Why go into debt?
Debt is not always bad. It allows people and companies to purchase things that they couldn't afford otherwise. Consumers purchase homes, cars and luxury items. Companies use debt in order to leverage the investment made in their private equity. The leverage is the proportion of debt to equity. It is an important factor in determining how risky an investment is. In general, the more debt per equity, the riskier the investment.
Debt is a sign of an optimistic society - the society believes in its future earnings capacity. However, it also indicates the lack of a strong work ethic and postpones the solution for present problems. For example, it can often be used to supplement income but in reality it is only increasing debt and delaying the payments.

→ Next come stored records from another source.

[DFT-r2SCAN] Mn2VS4 (P-1): centroid of the phonon DOS = 221 cm^-1, Debye temperature from the mean phonon frequency = 425 K, widest gap in the phonon density of states = 0 cm^-1, zero-point energy = 41.2 meV atom⁻¹, constant-volume specific heat (Cv, 298 K) = 0.543 kJ/(kg K)
[DFT-r2SCAN] ordered Hf0.5Zr0.5O2 (Cmmm): static dielectric constant ε_0 = 29.9 [expt.: Hf0.5Zr0.5O2 (alloy, Pca21): static permittivity = 33.66 (at 100 kHz, 12 nm ALD ferroelectric film between TiN electrodes, annealed at 500 °C, from butterfly-shaped voltage sweep, capacitance-voltage)]
[r2SCAN+U and HSE06] MgFe(SeO4)2 (I-4m2): highest transverse thin-film piezoelectric coefficient e_31,f = 0.37 C m⁻², highest figure of merit for piezoelectric energy harvesting = 1.6 GPa
[HSE06 + spin-orbit coupling] Zr2Ru3Sb2 (R3m), holes: Seebeck coefficient at 600 K and a carrier concentration of 1e+18 cm⁻³ = 561 μV/K, Seebeck coefficient at 600 K and a carrier concentration of 1e+19 cm⁻³ = 365 μV/K, Seebeck coefficient at 600 K and a carrier concentration of 1e+20 cm⁻³ = 188 μV/K, Seebeck coefficient at 600 K and a carrier concentration of 1e+21 cm⁻³ = 62 μV/K
[r2SCAN+U] Zn2Al3CrO8 (R-3m): average on-site IFC (Zn) = 190 N/m, average on-site IFC (Al) = 323 N/m, average on-site IFC (Cr) = 438 N/m, average on-site IFC (O) = 273 N/m
[DFT-r2SCAN] TaPt2 (Cmcm): max. phonon frequency = 191 cm^-1, centroid of the phonon DOS = 115 cm^-1, Debye temperature from the mean phonon frequency = 221 K, widest gap in the phonon density of states = 0 cm^-1, zero-point energy = 21.4 meV atom⁻¹, constant-volume specific heat (Cv, 298 K) = 0.127 kJ/(kg K)
[DFT-r2SCAN] Na2SiO3 (Cmc2_1): rms displacement u_rms of O along [100] at T = 298 K = 0.102 Å, u_rms(O) along b at 298 K = 0.100 Å, √⟨u_c²⟩ of O at 298 K = 0.093 Å
[r2SCAN+rVV10] MnPS3 (P-31m), at 600 K: κ_lat = 2.3 W/mK, monoisotopic lattice thermal conductivity = 2.3 W/mK, lattice contribution to the thermal conductivity with 100 nm grains = 1.8 W/mK, lattice thermal diffusivity (D_lat) = 1.2 mm²/s, isochoric heat capacity Cv = 1.94 MJ/(m³ K), heat-capacity-weighted phonon–phonon linewidth in per cent of frequency = 4.4
[DFT-r2SCAN] MgMo2O7 (P2_1/c) (remark: without LO-TO splitting): maximum zone-center phonon frequency (no LO-TO splitting) = 1031 cm^-1
[DFT-r2SCAN] ZnBeS2 (P3m1), at 600 K: single-grain lattice thermal conductivity κ_l (a axis, 100 nm grain) = 7.7 W/mK, intragrain lattice thermal conductivity along b for a grain size of 100 nm = 7.7 W/mK, lattice contribution to the thermal conductivity along c within one grain of size 100 nm = 4.4 W/mK
[r2SCAN and r2SCAN+rVV10] Ga2I3 (P21/c): static dielectric constant ε_0 = 22.7
[DFT-r2SCAN] poitevinite (CuSO4·H2O): average on-site IFC (Cu) = 205 N/m, average on-site IFC (H) = 258 N/m, average on-site IFC (S) = 1196 N/m, average on-site IFC (O) = 408 N/m
[r2SCAN+rVV10] NaInBr4 (P2_12_12_1): average on-site IFC (Na) = 20 N/m, average on-site IFC (In) = 174 N/m, average on-site IFC (Br) = 66 N/m
[r2SCAN+U and HSE06] BaCr(AsO4)2 (C2/m): frequency of the most intense IR-active phonon = 737 cm^-1, integrated molar absorption coefficient of the strongest IR band = 2877 km/mol, total integrated IR intensity = 11603 km/mol, maximum polar LO phonon wavenumber = 920 cm^-1
[r2SCAN and r2SCAN+rVV10] Tl2CS3 (C2/c): optical dielectric constant = 7.16, ε_ion = 12.3, optical refractive index = 2.67, linear birefringence = 0.324, reflectance R (hν < E_g) = 0.208, high-frequency polarizability α_∞ = 22.8 Å³ per formula unit
[HSE06 + spin-orbit coupling] CsCuS4 (P2_12_12_1), electron transport: Seebeck coefficient at 900 K and a carrier concentration of 1e+18 cm⁻³ = -789 μV/K, Seebeck coefficient at 900 K and a carrier concentration of 1e+19 cm⁻³ = -590 μV/K, Seebeck coefficient at 900 K and a carrier concentration of 1e+20 cm⁻³ = -391 μV/K, Seebeck coefficient at 900 K and a carrier concentration of 1e+21 cm⁻³ = -189 μV/K
[DFT-r2SCAN] Mn2GaCr3S8 (R-3m), at 600 K: single-grain lattice thermal conductivity κ_l (a axis, 100 nm grain) = 3.2 W/mK, intragrain lattice thermal conductivity along b for a grain size of 100 nm = 3.2 W/mK, lattice contribution to the thermal conductivity along c within one grain of size 100 nm = 3.0 W/mK
[r2SCAN+rVV10] K2SiP2 (Ibam), at 600 K: phonon frequency at 50% of cumulative κ_lat (grain size 100 nm) = 66 cm^-1, phonon frequency at 90% of cumulative κ_lat (grain size 100 nm) = 340 cm^-1
[DFT-r2SCAN] Ba4OF6 (P4_2/nmc): volume = 21.5 Å³/atom
[DFT-r2SCAN] YRuO3 (Pnma): pressure coefficient dω/dp of the highest optical phonon = 5.6 cm-1/GPa, mode Grüneisen parameter γ(ω_max) = 1.74, minimum Grüneisen coefficient of vibrational modes with wavenumbers of at least 50 cm-1 = 0.6, bulk modulus (K) = 197 GPa
[r2SCAN+rVV10] La4N2Te2Se (C2/m), at 300 K: median group velocity v_g of the heat carriers in the direction of maximum thermal conductivity = 1.5 km s⁻¹, median lifetime of phonons carrying heat along the best-conducting direction = 8.7 ps
[DFT-r2SCAN] PdBi (P63/mmc): Pd-projected mean phonon frequency = 107 cm^-1, Bi-projected mean phonon frequency = 80 cm^-1
[DFT-r2SCAN] Gd2SnS5 (Pbam) (remark: may be too low, without LO-TO splitting): max. phonon frequency = 347 cm^-1
[DFT-r2SCAN] B2 TiCo: Ti-projected mean phonon frequency = 235 cm^-1, Co-projected mean phonon frequency = 182 cm^-1
[DFT-r2SCAN] MnInAlS4 (I-4): average on-site IFC (Mn) = 110 N/m, average on-site IFC (In) = 164 N/m, average on-site IFC (Al) = 200 N/m, average on-site IFC (S) = 140 N/m
[PBEsol + spin-orbit coupling] CaBi (P6_3/mmc): highest phonon energy ħω_max = 21 meV
[r2SCAN+rVV10] olivine-type CaYbInS4, at 600 K: phonon frequency at which cumulative κ_lat reaches 50% of the total = 32 cm^-1, phonon frequency at which cumulative κ_lat reaches 90% of the total = 116 cm^-1
[r2SCAN+U] Ca2MnTaO6 (P2_1/m): rms displacement u_rms of Ca along [100] at T = 298 K = 0.082 Å, u_rms(Ca) along b at 298 K = 0.086 Å, √⟨u_c²⟩ of Ca at 298 K = 0.080 Å, rms displacement u_rms of Mn along [100] at T = 298 K = 0.065 Å, u_rms(Mn) along b at 298 K = 0.060 Å, √⟨u_c²⟩ of Mn at 298 K = 0.069 Å
[HSE06 + spin-orbit coupling] Na3Ir(NO2)6 (R-3m), holes: (PF/τ)_max (300 K) = 16 ×10¹⁰ W/(m K² s), (PF/τ)_max (600 K) = 21 ×10¹⁰ W/(m K² s), (PF/τ)_max (900 K) = 22 ×10¹⁰ W/(m K² s)
[DFT-r2SCAN] Ga2GeSe (I-42d): linear thermal expansion coefficient α_a at 300 K = 8.9 ppm/°C, axial thermal expansivity (1/b)(db/dT) at 300 K = 8.9 ppm/°C, linear thermal expansion coefficient along the c axis at 300 K = 8.9 ppm/°C
[r2SCAN + spin-orbit coupling] Ba2CaB6O12 (R-3c), holes: (PF/τ)_max (300 K) = 15 ×10¹⁰ W/(m K² s), (PF/τ)_max (600 K) = 17 ×10¹⁰ W/(m K² s), (PF/τ)_max (900 K) = 17 ×10¹⁰ W/(m K² s)
[r2SCAN+rVV10] V3MoS8 (Cm): vibrational Helmholtz energy A_vib at 50 K = 52 meV atom⁻¹, vibrational Helmholtz energy A_vib at 100 K = 50 meV atom⁻¹, vibrational Helmholtz energy A_vib at 200 K = 40 meV atom⁻¹, vibrational Helmholtz energy A_vib at 298 K = 22 meV atom⁻¹, vibrational Helmholtz energy A_vib at 600 K = -74 meV atom⁻¹, vibrational Helmholtz energy A_vib at 1000 K = -258 meV atom⁻¹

Excessive debt has historically been blamed for making economic problems worse. For example, just before the Great Depression, the debt/GDP ration was very high. Economic agents had high levels of debt, while the stock market featured asset bubbles. When the economic expectations correct themselves, deflation followed. The debt became more expansive, and in order to reduce debt, economic agents reduced consumption and investment. Drops in business activity led to further unemployment. Bankruptcies were prevalent because of increased debt costs caused by the deflation and to the reduced demand for products and services.
Many organizations are often able to find alternative
types of borrowing or even repayment arrangements that do not result in
bankruptcy. For example, some companies convert debt into equity in themselves.
The creditor is given dividends and capital gains in return for the discharge of
the debt and interest. These repayment arrangements will not cause bankruptcy,
because they are based on the borrower's earnings. The debt is discharged in
full, and the creditor becomes and investor in the company.